Hoardy-Web is a suite of tools that helps you to passively capture, archive, and hoard your web browsing history. Not just the URLs, but also the contents and the requisite resources (images, media, CSS, fonts, etc) of the pages you visit. Not just the last 3 months, but from the beginning of time you start using it.

Practically speaking, you install the Hoardy-Web browser extension/add-on into your web browser and just browse the web normally while Hoardy-Web passively, in background, captures and archives web pages you visit for later offline viewing, mirroring, and/or indexing. Hoardy-Web has a lot of configuration options to help you tweak what should or should not be archived and a very low memory footprint, keeping you browsing experience snappy even on ancient hardware (unless explicitly configured otherwise to, e.g., minimize writes to disk instead).

If you just want to start saving your browsing history, you can start using the Hoardy-Web extension independently of other tools that are being developed in this repository. But to display, search, extract useful values from, organize, manipulate, and run scripts over your archived data, you will eventually need to install and use at least the accompanying hoardy-web CLI tool.

To learn more:

Hoardy-Web was previously known as "Personal Private Passive Web Archive" aka "pwebarc".

If you are reading this on GitHub, be aware that this repository is a mirror of a repository on the author's web site. In author's humble opinion, the rendering of the documentation pages there is superior to what can be seen on GitHub (its implemented via pandoc there).

Screenshots

Screenshot of Firefox's viewport with extension's popup shown.

Screenshot of Chromium's viewport with extension's popup shown.

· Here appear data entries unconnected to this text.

Simulation summary

rhombohedral ordered Ga₀.₂Al₀.₈As₀.₆Sb₀.₄ (space group R3m, #160) was studied in PET-OMat-S (machine-learned potential), where its formation energy equals -0.28 eV per atom.
tetragonal tungsten digermanide(001) (space group I4/mmm, #139) (8.2 Å film) was studied in SevenNet-0 (machine-learned potential), where its specific surface energy equals 0.24 J/m2.
Within r2SCAN+D4, monoclinic S1 Sb2 Se1 Te1 (space group Pm, #6) is found to have an atomic volume of 28.1 Å3/atom.
orthorhombic tungsten molybdenum silicide W₂MoSi₆(001) (space group C222, #21) (6.6 Å film) was studied in PBEsol, where its average distance from each atom to its closest neighbor equals 2.521 angstrom, its film thickness t from the outermost nuclear positions equals 4.511 angstrom and its minimum nearest-neighbour distance equals 2.439 angstrom.
orthorhombic ordered PtGe₀.₅Si₀.₅(100) (space group Pmn2₁, #31) (3.7 Å film) was studied in PBEsol (remark: doubtful), where its work function φ equals 4.86 eV.
Bi substituting for Se in Se (space group P3121) (1 in 27) was studied in PBE+D3 (remark: doubtful: it includes the strain energy of another functional's geometry), where its substitutional energy equals -0.06 eV.
A neutral sodium monovacancy in cubic Na-Th compound NaTh₃ (space group Pm3̄m, #221) (32-atom cell) was studied in r²SCAN, where its N(E) within ~0.4 eV of EF equals 1.376 states/eV per atom.
Neutral interstitial hydrogen in 4H-germanium (32-atom cell, from the pure elements) was studied in SevenNet-l3i5 (machine-learned potential), where its formation energy equals 0.78 eV.
Within PBE, the (010) surface of GaAlAs2 (space group Pmc21) (13.8 Å film) is found to have an electron affinity of 3.65 eV.
orthorhombic ordered Ga₀.₆Al₀.₄P₀.₄As₀.₆(100) (space group Imm2, #44) (8.0 Å film) was studied in PBE, where its average distance from each atom to its closest neighbor equals 2.392 angstrom, its film thickness t from the outermost nuclear positions equals 6.623 angstrom and its minimum nearest-neighbour distance equals 2.342 angstrom.
Copper replacing magnesium in cubic magnesium plumbide (space group Fm3̄m, #225) (1 in 16) was studied in r²SCAN, where its N(E) within ~0.4 eV of EF equals 0.133 states/eV per atom.
Within optB88-vdW, hexagonal Cu-Sn-Bi compound Cu₂SnBi(112̄0) (space group P6̄m2, #187) (8.5 Å film) (remark: doubtful) is found to have a N(E) within ~0.2 eV of EF of 0.405 states/eV per atom.
Within WC, PrSbTe (space group P4/nmm) is found to have a N(E) within ~0.2 eV of EF of 4.483 states/eV per atom, a spin polarization ratio near the Fermi energy of 95.92 % and a largest local magnetic moment (spin contribution) of 2.013 μ_B.
orthorhombic ordered Sc₀.₂₅In₀.₅Al₀.₂₅N (space group Pmmm, #47) was studied in PBE, where its mean bond length at the In site for 6-fold coordination equals 2.268 angstrom.
A (311) slab of aluminum (about 11 Å thick, with Ti for the outermost Al) was studied in PBE (remark: doubtful), where its N(E) within ~0.2 eV of EF equals 0.890 states/eV per atom.
Br substituting for S in 2H-MoS2 (space group P63/mmc) (under +0.75% of biaxial strain in the (0001) plane, 1 in 16) was studied in vdW-DF-cx (remark: doubtful: it includes the strain energy of another functional's geometry), where its substitutional energy equals 1.47 eV.
rhombohedral indium aluminum sulfide InAlS₃ (space group R3̄, #148) was studied in PBEsol, where its computed widest band gap in the vicinity of the Fermi level equals 1.113 eV and its computed HOMO-LUMO gap equals 1.113 eV.
Within WC, hexagonal hafnium selenide HfSe(112̄0) (space group P6̄m2, #187) (8.7 Å film) is found to have a computed VBM–CBM gap of 0.00 eV.
Within PET-OMAD-S (machine-learned potential), a neutral zirconium-on-osmium antisite defect in CsCl-type OsZr (32-atom cell, Zr-rich) is found to have a formation energy of 0.85 eV.
Within r2SCAN+D3(BJ)-ATM, orthorhombic indium gallium arsenide InGa₂As₃(100) (space group Imm2, #44) (6.1 Å film) is found to have a specific surface energy of 0.79 J/m2.
Phosphorus replacing selenium (next to 2 Mo and 1 W) in a sheet of Mo1 S4 Se2 W2 (1 in 6) was studied in PBEsol, where its substitutional energy equals 1.53 eV.
rhombohedral Ni-Ag-Al compound NiAgAl₂(112̄0) (space group R3m, #160) (7.1 Å film) was studied in PBE, where its work function φ equals 4.13 eV.
Tungsten replacing hafnium in trigonal C1 Hf1 N2 Ti2 (space group P3m1, #156) (1 in 4) was studied in PET-OMat-S (machine-learned potential), where its substitutional energy equals 2.59 eV.
Within HSEsol, a freestanding sheet of ordered W₀.₅Mo₀.₅Te₁.₅S₀.₅ (remark: doubtful: this k-mesh is coarse for a metal) is found to have a work function φ of 4.44 eV.
Within PBE, orthorhombic titanium monosilicide(100) (space group Cmmm, #65) (7.2 Å film) is found to have a work function φ of 3.93 eV.
Within LDA, bismuth replacing tungsten (site 3 of 3) in orthorhombic niobium tungsten selenide NbW₃Se₈ (space group Pmm2, #25) (1 in 6) is found to have a N(E) within ~0.4 eV of EF of 0.448 states/eV per atom.
Within PET-OMat-S (machine-learned potential), the (100) surface of Pb2SSe (space group P4/nmm) (4.3 Å film) is found to have a specific surface energy of 0.17 J/m2.
The (0001) surface of SiGe (space group R-3m) (19.2 Å film, hydrogen-capped) was studied in LDA, where its computed smallest direct gap equals 0.922 eV.
Arsenic replacing germanium in B20 cobalt monogermanide (1 in 16) was studied in PBE, where its cell parameter a equals 4.640 angstrom, its mean distance between the dopant and its 13 nearest neighbours equals 2.671 angstrom and its relative variation of the volume per atom equals 0.254 %.
Within SevenNet-l3i5+D3(BJ) (machine-learned potential), Bi2InSbS2Te4 (space group Pm) is found to have an atomic volume of 29.0 Å3/atom.
Within PBE, trigonal ordered In₀.₅Al₀.₅N(112̄0) (space group P3m1, #156) (10.0 Å film) is found to have an average distance from each atom to its closest neighbor of 1.933 angstrom, a film thickness t from the outermost nuclear positions of 8.751 angstrom and a minimum nearest-neighbour distance of 1.819 angstrom.
A freestanding sheet of Hf3 S4 Se4 Sn1 was studied in PBEsol, where its E_mix (reference: HfSSe and SnSSe sheets of the same type) equals 37.45 meV/atom.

See there for more screenshots.

Why does Hoardy-Web exists?

For a relatively layman user

So, you wake up remembering something interesting you saw a long time ago. Knowing you won't find it in your normal browsing history, which only contains the URLs and the titles of the pages you visited in the last 3 months, you try looking it up on Google. You fail. Eventually, you remember the website you seen it at, or maybe you re-discovered the link in question in an old message to/from a friend, or maybe a tool like recoll or Promnesia helped you. You open the link… and discover it offline/gone/a parked domain. Not a problem! Have no fear! You go to Wayback Machine and look it up there… and discover they only archived an ancient version of it and the thing you wanted is missing there.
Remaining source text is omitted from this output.